There are many myths surrounding sin. These myths are lies that we've either told ourselves or have entered into our mind in some other way, perhaps by way of a book we read or something we were told. I've believed, for too long, that sin will happen as a foregone conclusion. I'm human, I'm flawed, therefore despite my best efforts, I'll sin. Yet, that isn't entirely true. In fact, the belief that habitual sin is a foregone conclusion is false. One has only to look to the saints to recognize that reality. It isn't an easy place to get to, but it has been proven possible.

Confession frees us from the burden of sin and also from some of the inclination. When you leave the Sacrament, having been absolved, your defenses are completely intact. You're back up to full health and ready to take on the world. It's when you let that first sin occur that your defenses begin to weaken. As sin compounds on itself, your defenses are depleted until you make it back to Confession. It's our choice to sin, whether we like to admit it or not. Therefore, if we can choose to sin, so can we choose not to sin.

Along with Confession we have the Eucharist. If Confession frees us, the Eucharist perfects us. We take into ourselves the fullness of God and become living tabernacles. All of this is hard to see and recognize because there's no outward change, but inside, the game is completely different. The God who created everything in six days, who sustains life, is dwelling physically within us. Change is definite, if we accept it. I once heard a priest make a very startling, but telling analogy between the Eucharist and Tylenol. He said that we put more faith in Tylenol than we do in the Eucharist. When you take Tylenol, you expect something to happen. So when you receive the Eucharist, why wouldn't you expect even greater things to happen? Perhaps our lives and the choices that we make are the barrier to God doing tremendous things through us.
----------
- _What is expected_:
Answer these from the passage on sin, Confession and the Eucharist:
(a) To whom does the passage say one has only to look to recognize that habitual sin is not a foregone conclusion?
(b) When do your defenses begin to weaken, according to the passage?
(c) With what product did a priest compare the Eucharist?
----------
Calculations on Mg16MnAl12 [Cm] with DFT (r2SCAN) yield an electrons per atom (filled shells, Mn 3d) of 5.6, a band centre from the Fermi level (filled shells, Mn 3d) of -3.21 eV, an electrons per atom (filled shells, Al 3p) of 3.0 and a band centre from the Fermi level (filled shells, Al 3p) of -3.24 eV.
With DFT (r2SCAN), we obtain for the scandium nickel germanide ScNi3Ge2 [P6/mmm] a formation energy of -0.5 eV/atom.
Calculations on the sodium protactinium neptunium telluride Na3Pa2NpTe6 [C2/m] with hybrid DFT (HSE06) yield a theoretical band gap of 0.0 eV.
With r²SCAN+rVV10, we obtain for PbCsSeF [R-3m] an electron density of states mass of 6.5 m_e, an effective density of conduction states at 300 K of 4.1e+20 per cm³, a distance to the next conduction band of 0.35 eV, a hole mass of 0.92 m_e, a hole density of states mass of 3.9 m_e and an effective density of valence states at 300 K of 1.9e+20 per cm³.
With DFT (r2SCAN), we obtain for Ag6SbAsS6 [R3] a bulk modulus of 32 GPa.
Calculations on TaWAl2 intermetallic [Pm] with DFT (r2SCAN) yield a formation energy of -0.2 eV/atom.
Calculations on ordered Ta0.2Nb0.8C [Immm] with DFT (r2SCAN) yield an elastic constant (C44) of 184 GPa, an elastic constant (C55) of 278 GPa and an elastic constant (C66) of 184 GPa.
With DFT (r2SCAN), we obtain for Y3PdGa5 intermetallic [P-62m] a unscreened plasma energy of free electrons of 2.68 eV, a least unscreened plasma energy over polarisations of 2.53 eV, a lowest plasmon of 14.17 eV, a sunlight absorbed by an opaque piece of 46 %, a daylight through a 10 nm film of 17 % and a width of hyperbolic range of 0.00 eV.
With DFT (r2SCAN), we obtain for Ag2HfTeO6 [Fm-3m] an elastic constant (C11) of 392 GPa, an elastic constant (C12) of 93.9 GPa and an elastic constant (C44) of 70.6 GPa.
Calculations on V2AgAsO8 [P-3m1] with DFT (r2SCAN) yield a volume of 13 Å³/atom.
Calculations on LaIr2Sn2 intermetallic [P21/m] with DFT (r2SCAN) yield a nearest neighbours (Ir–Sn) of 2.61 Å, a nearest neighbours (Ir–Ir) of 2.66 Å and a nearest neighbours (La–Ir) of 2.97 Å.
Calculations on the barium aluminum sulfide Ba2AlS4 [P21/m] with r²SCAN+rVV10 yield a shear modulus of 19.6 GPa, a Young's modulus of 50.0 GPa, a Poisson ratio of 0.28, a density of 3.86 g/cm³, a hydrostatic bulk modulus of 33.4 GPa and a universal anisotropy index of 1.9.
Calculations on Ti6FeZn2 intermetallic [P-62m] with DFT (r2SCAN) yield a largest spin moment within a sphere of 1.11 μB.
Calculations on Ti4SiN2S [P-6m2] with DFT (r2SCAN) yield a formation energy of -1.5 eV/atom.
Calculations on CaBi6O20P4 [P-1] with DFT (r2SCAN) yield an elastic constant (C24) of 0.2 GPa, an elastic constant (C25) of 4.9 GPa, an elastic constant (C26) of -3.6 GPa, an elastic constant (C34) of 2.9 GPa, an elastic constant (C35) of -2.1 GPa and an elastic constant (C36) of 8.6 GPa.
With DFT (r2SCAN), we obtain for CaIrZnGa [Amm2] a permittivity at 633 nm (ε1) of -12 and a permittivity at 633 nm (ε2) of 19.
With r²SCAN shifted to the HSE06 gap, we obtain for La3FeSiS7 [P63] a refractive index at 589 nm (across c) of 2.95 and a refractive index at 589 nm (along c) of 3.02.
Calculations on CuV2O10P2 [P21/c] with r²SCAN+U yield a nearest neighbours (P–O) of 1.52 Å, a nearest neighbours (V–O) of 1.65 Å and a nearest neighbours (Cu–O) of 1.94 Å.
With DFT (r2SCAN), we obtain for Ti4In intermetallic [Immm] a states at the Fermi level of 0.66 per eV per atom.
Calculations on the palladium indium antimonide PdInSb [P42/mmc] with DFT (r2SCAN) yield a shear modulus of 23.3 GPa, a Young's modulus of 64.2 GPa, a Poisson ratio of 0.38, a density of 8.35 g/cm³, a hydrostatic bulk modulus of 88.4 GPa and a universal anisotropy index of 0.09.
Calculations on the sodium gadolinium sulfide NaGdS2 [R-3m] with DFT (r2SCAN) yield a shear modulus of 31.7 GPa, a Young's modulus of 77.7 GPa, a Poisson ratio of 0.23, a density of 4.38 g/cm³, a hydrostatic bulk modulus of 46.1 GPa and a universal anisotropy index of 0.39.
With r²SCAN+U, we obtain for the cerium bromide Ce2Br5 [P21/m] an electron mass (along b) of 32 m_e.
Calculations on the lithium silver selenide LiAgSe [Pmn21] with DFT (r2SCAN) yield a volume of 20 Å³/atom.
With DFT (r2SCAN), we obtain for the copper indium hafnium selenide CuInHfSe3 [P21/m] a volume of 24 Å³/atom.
----------
- _Final answer_:
(a) The saints.
(b) When you let that first sin occur.
(c) Tylenol.